Just what happens to the ~= operator anyway? Right now, it appends data inline.

My vote would be to make "a~=b" do the same as "a=a~b" (with types "T[] a" and "T[] b" or "T b"). T[new]'s ~= would still append inline.
August 09, 2009
Stewart Gordon wrote:
> Walter Bright wrote:
> <snip>
>> Under the hood, a T[new] will be a single pointer to a library defined type. This library defined type will likely contain three properties:
>>
>>     size_t length;
>>     T* ptr;
>>     size_t capacity;
>>
>> The usual array operations will work on T[new] as well as T[].
> <snip>
> 
> Would new T[10] allocate this structure and the array data on a single GC block, or on two separate blocks?

That's up to the implementation.

> And when the array is reallocated, will the structure move with it?

No, that would defeat the whole purpose of making T[new] a reference type. With it being a reference type:

T[new] a = ...;
T[new] b = a;

a.length = ...
... b.length changes too ...


> I suppose it depends on whether you want T[new] to be
> (a) something whereby all references persist as the array is reallocated (b) merely a reference to an allocated array as opposed to an array slice
> 
> If (a), this is currently achievable with a T[]*.
> 
> If (b), what might work well is a structure like
> 
>     size_t length;
>     size_t capacity;
>     T[capacity] data;
> 
> meaning still only one allocation and only one level of indirection when one is used.  And the T[new] variable itself would simply hold &data[0].
> 
> Moreover, would whatever happens solve such const/invariant holes as bug 2093?

I believe it does.

> 
> Stewart.

··········

• **TASKS TO CARRY OUT**:
(1) According to the passage on T[new] arrays, what does the ~= operator do right now?
(2) List the three properties that, in the passage on T[new] arrays, the library defined type will likely contain, each with its type.

• **DATA SECTION**:

··········

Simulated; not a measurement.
{"formula": "Tm2NCl3", "space_group": "C2/m", "property": "electric field gradients and quadrupole couplings", "method": {"name": "r²SCAN+rVV10", "program": "our DFT code", "known_error": "In our tests on 74 crystals, 83 quadrupole couplings of various elements lay typically 10% from the measured ones, and within 25% four times in five, though small ones can be far off."}, "notes": ["The gradients are for atoms at rest. Vzz is the tensor's principal value of largest size. A coupling is the size of eQVzz/h, for the isotope's tabulated quadrupole moment Q (Stone, IAEA, INDC(NDS)-0833, 2021). A site's number counts its element's sites in the structure's order.", "Any hyperfine field from the 4f moments of Tm is left out.", "The remaining notes are on the crystal's structure and ground state.", "Tm is calculated as trivalent, with its 4f electrons held in the core, so their moment and levels are left out. Its PAW file is pslibrary's, regenerated with an added f projector that was set by agreement with VASP.", "Tm's empty 4f level may really lie below the conduction band, and narrow the gap.", "The gap in r²SCAN+rVV10 is usually too narrow, unless a real 4f level lies inside it."], "caution": "Some of these results are doubtful; see the notes after them.", "structure": {"cell": {"a": 15.333, "b": 3.727, "c": 10.247, "beta": 119.84}, "sites": [["Tm", "4i", 0.0876, 0, 0.4524], ["Tm", "4i", 0.3634, 0, 0.2066], ["N", "4i", 0.0764, 0, 0.6575], ["Cl", "4i", 0.1622, 0, 0.0161], ["Cl", "4i", 0.2731, 0, 0.3857], ["Cl", "4i", 0.4486, 0, 0.7577]], "relaxed_in": "r²SCAN+rVV10", "starting_structure": "a calculated one, made by putting other elements into a structure from the Materials Project or the Crystallography Open Database and relaxing it with the learned potential PET-OMat"}, "values": {"sites": {"Tm1": {"Vzz_1e21_V_per_m2": null}, "Tm2": {"Vzz_1e21_V_per_m2": null}, "N": {"Vzz_1e21_V_per_m2": 1.75, "asymmetry": 0.38, "isotope": "14N", "quadrupole_coupling_size_MHz": 0.867, "highest_NQR_line_MHz": 0.733}, "Cl1": {"Vzz_1e21_V_per_m2": -2.78, "asymmetry": 0.34, "Vzz_axis": "at 64° to its shortest bond (to Tm)", "isotope": "35Cl", "quadrupole_coupling_size_MHz": 5.48, "highest_NQR_line_MHz": 2.79}, "Cl2": {"Vzz_1e21_V_per_m2": 3.88, "asymmetry": 0.09, "Vzz_axis": "at 52° to its shortest bond (to Tm)", "isotope": "35Cl", "quadrupole_coupling_size_MHz": 7.66, "highest_NQR_line_MHz": 3.84}, "Cl3": {"Vzz_1e21_V_per_m2": 2.79, "asymmetry": 0.23, "Vzz_axis": "along c", "isotope": "35Cl", "quadrupole_coupling_size_MHz": 5.51, "highest_NQR_line_MHz": 2.78}}}, "ground_state": {"method": "r²SCAN+rVV10", "program": "our DFT code", "energy_above_hull_meV_per_atom": 0, "magnetic_order_without_4f_moments": "none"}, "notes_on_the_results": {"notes": ["In 10²¹ V/m², Vzz comes out as +23.0 (asymmetry 0.60) at Tm1 and −21.5 (asymmetry 0.95) at Tm2. That isn't given as a value, since the 4f electrons are frozen as a round shell, which leaves out their own gradient.", "By Löwdin's projections, Cl1's p orbital along the axis of Vzz holds 1.85 electrons, and the two across it 1.80 each on average; Cl2's p orbital along the axis of Vzz holds 1.77 electrons, and the two across it 1.82 each on average; Cl3's p orbital along the axis of Vzz holds 1.78 electrons, and the two across it 1.80 each on average. These counts move charge from anions to cations, so they compare only between sites with like neighbours, and to about 0.03 electron. In our tests an imbalance of under 0.2 electron followed the gradient poorly.", "Where the asymmetry is near 1, Vzz's sign and axis say little.", "The remaining notes are on the crystal's structure and ground state.", "The crystal's strongest bonds, judged by their lengths, formed layers before its relaxation, and now form a three-dimensional network."]}, "run_times": {"this_property": ["Our DFT code, r²SCAN+rVV10 single point with electric field gradients (12 atoms, 160 k-points): 12 s on 16 vCPUs (Intel Xeon).", "Our DFT code, r²SCAN+rVV10 single point (12 atoms, 160 k-points): 15 s on 16 vCPUs (Intel Xeon).", "Together these used 7.2 vCPU-minutes."]}}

··········

• **SOLUTIONS IN ORDER**:
(1) It appends data inline.

(2)
size_t length
T* ptr
size_t capacity